With some mathematical acrobatics, $P(y)$ can be rewritten to fit into the general notation for the exponential family of probability distributions:
$$
  P(y) = h(y) \exp(\eta(x) \cdot T(y) - A(\eta(x)))
$$
Depending on the choice of $h(y)$, $\eta(x)$, $T(y)$ and $A(\eta(x))$ you can construct many different distributions: Gaussian, Poisson, Gamma etc. For our distribution ("Bernoulli"), we need to set:
$$
\begin{align}
  h(y)    &= 1\\
  \eta(x) &= \ln \frac{p(x)}{1-p(x)} \\
  T(y)    &= y \\
  A(\eta) &= \ln \left( 1 + \exp(\eta(x)) \right)
\end{align}
$$
For the moment, you can safely ignore everything except the second line, defining $\eta(x)$. This relationship is called log-odds. Now, if we express $p(x)$ in terms of $\eta(x)$ we get:
$$
  p(x) = \frac{1}{1 + e^{-\eta(x)}}
$$
Generally, $\eta(x)$ can have any form, but it is mathematically appealing to assume it to be a linear function, or, in your notation, $\eta(x) = \theta^T x$. Hence the "generalised linear model".

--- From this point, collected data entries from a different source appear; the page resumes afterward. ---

DFT results

Compound, Space group, System, Theory, Remark, Result
Al2Sc, Fd-3m, missing Sc atom, RPBE + dilute-defect thermodynamics with r2SCAN vibrations, the same calculation in r2SCAN missed its lab check on diffusion in compounds, log₁₀ of the thermal-equilibrium defect concentration per lattice site at 400 °C at exact stoichiometry -13.2; base-10 logarithm of the equilibrium number of defects per lattice site at 400 °C in off-stoichiometric material with 0.2 at.% excess aluminum -8.9; base-10 logarithm of the equilibrium number of defects per lattice site at 400 °C in off-stoichiometric material with 0.2 at.% excess scandium -17.6
an isolated pair of neutral Br and In atoms, -, "lowest electronic state found, spin-unrestricted", scalar-relativistic ωB97M-V, unlike r2SCAN's, net unpaired electron count at an internuclear distance of 0.6 Å 0.00
wurtzite GaN containing 41.7 at.% lutetium relative to total cations, -, "σ = 0, monodomain, single SQS configuration, Ga28Lu20N48", r2SCAN, the same calculation in r2SCAN+rVV10 missed its lab check, "piezoelectric charge constant d33 17.6 pm/V; piezoelectric charge constant d31 -7.2 pm/V; piezoelectric charge constant d15 -3.7 pm/V; effective thin-film piezoelectric constant d33,f, clamped in plane, along c 8.93 pm/V"
"Al0.67Sc0.33N in the flat-layer P6_3/mmc-type hexagonal structure (planarity imposed), with Ca on 2.08% and Hf on 2.08% of cation sites", -, "fully relaxed, single Al30Sc16HfCaN48 SQS", PBEsol, not checked against measurements, "energy difference from the wurtzite phase, E − E_wurtzite 36.5 meV per formula unit"
TiN, Fm-3m, "step along [011] on the (100) surface, one-layer step without reconstruction, taken from a (3 -1 1) vicinal with 4.5 Å terraces, most stable PBEsol edge at the centre of the chemical potential window, lowest coordination at N (CN 3), 0.5 more N per period along the step than bulk and terraces account for", PBEsol, the same calculation in r2SCAN+rVV10 missed its lab check, step energy per repeat unit at the midpoint of the pure-element chemical potential limits 1176 meV; step line energy at the midpoint of the chemical potential range bounded by the pure elements 395.0 meV/Å; step energy per repeat unit under Ti-rich conditions (Δμ_Ti = 0 relative to elemental Ti) 2148 meV; step energy per repeat unit under N-rich conditions (Δμ_N = 0 relative to elemental N) 204 meV
bare Mo(110), -, "reaction Hf(NMe2)4 → C8H23HfN4* + H* (by C-H scission; Hf(NMe2)4 = tetrakis(dimethylamido)hafnium) at a full inhibitor layer of 3-hexyne (bound by hexyne → C6H9* + ½ H2; 3.3 per nm²), less one molecule per cell,, 1.54 nm² cell, gas at 10 Pa", transition-state theory on r2SCAN+rVV10, not checked against measurements; assumes that the H is carried off; with estimated vibrations, "log₁₀ of the net reaction rate per surface site (s⁻¹) at 150 °C, side reactions ignored -1.8; log₁₀ of the net reaction rate per surface site (s⁻¹) at 250 °C, side reactions ignored -2.6; log₁₀ of the net reaction rate per surface site (s⁻¹) at 350 °C, side reactions ignored -3.2"
MoP, P-6m2, "free-standing 0.96 nm diameter [0001] nanowire, 16 atoms/cell, cell formula Mo8P8", PBEsol on rescaled r2SCAN geometries, functionals differ widely on its moments, highest atom-resolved magnetic moment 0.38 μB; minimum local magnetic moment (negative if antiparallel to the largest) -0.36 μB; net total of the atom-resolved magnetic moments (16-atom cell) 0.05 μB
LaRh3, R-3m, DFT-r2SCAN optimised crystal structure, LAK, -, ⟨vF⟩ 3.53 ×10⁵ m/s
an isolated pair of neutral Fe atoms, -, "lowest electronic state found, the interaction energy over the bare nuclei's repulsion", scalar-relativistic r2SCAN, not checked against measurements, screening function φ(1.2 Å) 0.00209; screening function φ(1.3 Å) 0.00127; screening function φ(1.4 Å) 0.000699; screening function φ(1.5 Å) 0.000333; screening function φ(1.6 Å) 0.000122; screening function φ(1.8 Å) -0.000183
wurtzite ZnO, P63mc, "Ga on Zn's site next to Na on Zn's site, charge 0, atom: O with 1 Ga at 1.83 Å, 2 Zn at 1.97 to 1.98 Å and 1 Na at 2.21 Å, 1.8 Å from the defect", PBEsol ΔSCF on r2SCAN geometries, such values missed their lab check, binding-energy shift of the O 1s photoemission peak from its position in the defect-free material 0.09 eV
CNH* on Hf/N-terminated HfN(100), -, -, rev-vdW-DF2, the program warned about an electronic state, minimum adsorbate–surface C–Hf distance 2.18 angstrom; minimum adsorbate–surface N–Hf distance 2.21 angstrom; internal C-N bond length of the adsorbate 1.28 angstrom; internal N-H bond length of the adsorbate 1.03 angstrom
PtPb4, P4/nbm, DFT-r2SCAN optimised crystal structure, HSE06, -, ballistic conductance per unit area across the (001) plane 0.495 ×10¹⁵ S/m²; ballistic conductance per unit area across the (100) plane 0.463 ×10¹⁵ S/m²; ballistic conductance per unit area across the (110) plane 0.466 ×10¹⁵ S/m²; ballistic conductance per unit area across the (101) plane 0.507 ×10¹⁵ S/m²; ballistic conductance per unit area across the (111) plane 0.501 ×10¹⁵ S/m²
clean Si0.5Ge0.5(100)-p(2×2) surface with buckled dimers, -, "recoil ejection of Si from the surface, kick 25° from the outward normal at a random open azimuth to the Si atom, which has 3 Si-Ge bonds to the surface and lies 0.88 Å below the highest atom, 1.22 nm² cell at 0 K", r2SCAN molecular dynamics, not checked against measurements, recoil energy threshold 6.64 eV; threshold recoil energy / frozen-atom removal energy 1.12
asymmetric 48.9° grain boundary (1 -4 0)/(-10 -2 7) (Σ51) in fcc Al, -, -, r2SCAN, not checked against measurements, interfacial energy of the grain boundary 0.68 J m-2
non-crystalline InGaZnO4 formed by cooling at 270 kelvin per picosecond, -, "Zn atom (bonded to 4 O; 3.94 Å from the defect) at an O vacancy (charge 0; the missing O was bonded to 1 In, 2 Ga and 1 Zn; nearest metals In at 1.2 Å, Ga at 1.7 Å, Ga at 2.3 Å, Zn at 2.6 Å and In at 3.6 Å)", r2SCAN, not checked against measurements; a learned potential made the glass; with the core hole its sign may differ, Zn 1s BE shift (initial state only) vs. mean Zn BE of the defect-free film -0.15 eV; initial-state Zn 1s core-level binding energy shift relative to the same atom in the defect-free structure 0.20 eV
additional Cl atom in a-Ta4N5, -, "in one cell, at the highest saddle of the easiest endless path, with nearby atoms Ta 2.36, N 2.38, N 2.43, N 2.52, N 2.52, Ta 2.58, Ta 2.63, Ta 2.99 Å away, without zero-point energy", r2SCAN, not checked against measurements; for H in metallic glasses such barriers are mostly above the measured ones; a learned potential made the glass, activation energy for permeation per atom relative to Cl2 gas 2.87 eV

2. Machine learning approach
Assume two probability distributions ("classes"), $A$ and $B$. Regardless of their probability distributions, it follows from the Bayesian formula:
$$
P(B | x) = \frac{P(x | B) P(B)}{P(x)} =
           \frac{P(x | B) P(B)}{P(x | A) P(A) + P(x | B) P(B)} =
           \frac{1}{1 + \frac{P(x | A)P(A)} {P(x | B)P(B)}}
$$
If $x$ is continuous, so that the classes can be described by their respective probability density functions (PDFs), $f_A(x)$ and $f_B(x)$, the fraction $P(x | A) / P(x | B)$ can be expressed as:
$$
\frac{P(x | A)} {P(x | B)} = \lim_{\Delta x \rightarrow 0}
  \frac{f_A(x) \Delta x}{f_B(x) \Delta x} = 
  \frac{f_A(x)}{f_B(x)}
$$
Now, let us assume that the two classes are normally distributed, with equal variances:
$$
f_A(x) = \frac{1}{\sqrt{2 \pi} \sigma}
  \exp \left( -\frac{(x - \mu_A)^2}
  {2 \sigma^2} \right), ~ ~ ~ ~ ~ ~ ~ ~ ~ f_B(x) = \frac{1}{\sqrt{2 \pi} \sigma}
  \exp \left( -\frac{(x - \mu_B)^2}
  {2 \sigma^2} \right)
$$
Then the fraction $f_A(x) / f_B(x)$ can be written as:
$$
\frac{f_A(x)}{f_B(x)} = \exp \left(
 - \frac{(x - \mu_A)^2} {2 \sigma^2}
 + \frac{(x - \mu_B)^2} {2 \sigma^2}
\right) =
\exp \left(
 \frac{\mu_B^2 - \mu_A^2} {2 \sigma^2}
 + \frac{\mu_A - \mu_B} {\sigma^2} x
\right)
$$
and the whole term
$$
\frac{f_A(x)P(A)}{f_B(x)P(B)} =
\exp \left(
  \ln \frac{P(A)}{P(B)} + 
  \frac{\mu_B^2 - \mu_A^2} {2 \sigma^2} +
  \frac{\mu_A - \mu_B} {\sigma^2} x
\right)
$$
Denoting
$$
\theta_0 = \frac{\mu_A^2 - \mu_B^2} {2 \sigma^2} - \ln \frac{P(A)}{P(B)}
 ~ ~ ~ ~ ~ ~ ~ ~ \text{and} ~ ~ ~ ~ ~ ~ ~ ~ 
\theta_1 = \frac{\mu_B - \mu_A} {\sigma^2}
$$
leads to the form commonly used in logistic regression:
$$
P(B | x) = \frac{1}{1 + e^ {-\left(\theta_0 + \theta_1 x \right)} }
$$
or, in vector notation and assuming $x$ with the zeroth element fixed to 1:
$$
P(B | x) = \frac{1}{1 + e^ {-\theta^T x} }
$$
Whichever approach you take, you are making assumptions about the data. In the statistical approach, you assume that the log-odds depend linearly on $x$. In the machine learning approach, you assume normal distributions of the classes (the log-odds assumption follows from the normality assumption, but not the other way round). In practice, normally distributed data are quite common, so this assumption is likely, but not guaranteed to be true. If not, your modeled probabilities will deviate from the true probabilities.